I am passing a char* to the function "reverse" and when I execute it with gdb I get:

Program received signal SIGSEGV, Segmentation fault.
Code:
0x000000000040083b in reverse (s=0x400b2b "hello") at pointersExample.c:72
72        *q = *p;


Attached is the source code.

I do not understand why this error occurs.

Why "modifyStruct" and "modifyString" are working right, but "reverse" does not work?

SOURCE CODE:

Code:
#include <stdio.h>
#include <stdlib.h>
#include <string.h>


struct book
{
  char* title;
  int   pages;
  float price;
};


void modifyInt (int *li)
{
  *li *= 2;
}


void modifyStruct (struct book* lb)
{
  char* newTitle = "The best book";

  free(lb->title);
  lb->title = malloc((strlen(newTitle) + 1) * sizeof(char));
  strcpy(lb->title, newTitle);

  lb->pages=350;
  lb->price=20.25;
}


void modifyString (char* lw)
{
  int i;
  int strLen = strlen(lw);

  for (i=0; i<strLen; i++)
    if( (*(lw+i) >= 97) && (*(lw+i) <= 122) )
      *(lw+i) -= 32; // Converts letters to upper case.
}


void reverse (char* s)
{
  char* aux;
  char* p;
  char* q;

  p = s;
  int len = strlen(s);
  aux = (char*) malloc ((len + 1) * sizeof(char));

  printf("s=%s\n", s);

  printf("strlen(s)=%d\n", len); 
  *(aux+len) = 0; // End string mark.
  len--; 
  while (*p != 0)
  {
    *(aux+len) = *p;
    len--;
    p++;
  }
  printf("aux=%s\n", aux);

  // Copy aux to s.
  p = aux;
  q = s;
  while (*p != 0)
  {
    *q = *p;
    p++;
    q++;
  }

  printf("aux=%s\n", aux);
  printf("s=%s\n", s);
}


int main()
{
  int iv = 10;
  struct book *mynewbook;
  int len;
  char* words1;
  char* initial_words = "hello_pleased_to_met_you" ;
  char* tmp = "hello";

  printf ("\niv = %d\n", iv);
  modifyInt(&iv);
  printf ("After calling modifyInt, iv = %d\n\n", iv);

  mynewbook = (struct book*)malloc (sizeof (struct book));
  if (mynewbook == NULL)
    return -1;

  len = strlen("Unknown"); 
  mynewbook->title = (char*) malloc ((len + 1) * sizeof(char));
  strcpy(mynewbook->title, "Unknown");
  mynewbook->pages=0;
  mynewbook->price=0.0;
  printf ("mynewbook: title = %s, pages=%d, price=%f\n",
           mynewbook->title, mynewbook->pages, mynewbook->price); 
  modifyStruct(mynewbook);
  printf ("After calling modifyStruct: mynewbook: title = %s, pages=%d, price=%f\n\n",
            mynewbook->title, mynewbook->pages, mynewbook->price); 

  len = strlen(initial_words); 
  words1 = (char*) malloc ((len + 1) * sizeof(char));
  strcpy(words1, initial_words);
  printf ("words1 = %s\n", words1);
  modifyString(words1);
  printf ("After calling modifyString: words1 = %s\n\n", words1);

  printf("tmp=%s\n" , tmp);
  reverse(tmp);
  printf("After calling reverse: tmp=%s\n\n" , tmp);

  return 0;
}

Moderator's Comments:
Segmentation fault when I pass a char pointer to a function in C. Please use code tags

Last edited by jim mcnamara; 04-21-2018 at 09:29 AM..
# 2  
Old 04-21-2018
Code:
while (*p != 0)
  {
    *(aux+len) = *p;
    len--;[color=red]
    p++;[/red]
  }

You never set p back to the start of the string.
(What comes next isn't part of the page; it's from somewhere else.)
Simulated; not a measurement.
{"formula": "Te", "space_group": "Pm-3m", "property": "plasma frequency and Fermi velocity", "method": {"name": "r²SCAN+rVV10", "program": "The DFT code and BoltzTraP2 26.3.1", "known_error": "In our tests on 28 metals, its plasma frequencies missed the measured ones by 13% in the median and were mostly too high, most of all in the magnets Fe and FeSn, at 1.7 and 2.6 times the measured."}, "notes": ["BoltzTraP2 interpolated the bands from 931 irreducible k-points. The sums over the Fermi surface are at 300 K, without spin–orbit coupling. The plasma frequency is Drude's, unscreened. All electrons are taken to have one mean free path λ, which isn't calculated. Correlations that make electrons heavier are left out."], "values": {"plasma_frequency_eV": 10.8, "rms_fermi_velocity_1e5_m_per_s": 16.1, "resistivity_times_mean_free_path_1e-16_ohm_m2": 6.86}, "structure": {"cell": {"a": 3.171}, "sites": [["Te", "1a", 0, 0, 0]], "relaxed_in": "r²SCAN+rVV10", "starting_structure": "a calculated one from the Materials Project"}, "ground_state": {"method": "r²SCAN+rVV10", "program": "dft", "energy_above_hull_meV_per_atom": 66, "magnetic_order": "none"}, "notes_on_the_results": {"notes": ["On their own k-mesh, these sums have 0.55 states per eV and atom at the Fermi level.", "The remaining notes are on the crystal's structure and ground state.", "The crystal's relaxation began in space group Pmc2_1 with 4 atoms in the primitive cell, and ended within 0.03 Å of the higher symmetry of space group Pm-3m.", "The crystal lies 66 meV per atom above another structure of this formula, a measured one (COD 9008580) in space group P3_221, whose strongest bonds, judged by their lengths, form chains."]}, "run_times": {"this_property": ["r²SCAN+rVV10 single point with band energies, 3 runs (1 atom, 1,296 k-points): from 6 s (bands at 320 k-points) to 8 s (bands at 931 k-points) on 4 vCPUs (AMD EPYC), summing to 21 s.", "BoltzTraP2, band interpolation and Boltzmann transport, 2 runs (1 atom, 3 bands): 7 s (360 irreducible k-points) and 9 s (931 irreducible k-points) on 4 vCPUs (AMD EPYC).", "Together these used 2.5 vCPU-minutes."]}}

I don't see where you call free() which you should learn to do. I just gave this code a quick look.

And therefore:

May I suggest something that will make your efforts easier?
There are several string functions that live in the
Code:
<string.h>

header file: strdup is one.
You should be using those functions, not rolling your own, given the way you have written your code.
Try:
Code:
more /usr/include/string.h

to locate some interesting library functions,
then read then man page for
Code:
strdup

and some other very helpful C library functions

Learn about strcpy, strstr, strchr, strdup - there are several other good ones to know, too. You decide.
# 3  
Old 04-21-2018
Thanks, but I want to understand pointers use and this is the reason that I do it with a pointer.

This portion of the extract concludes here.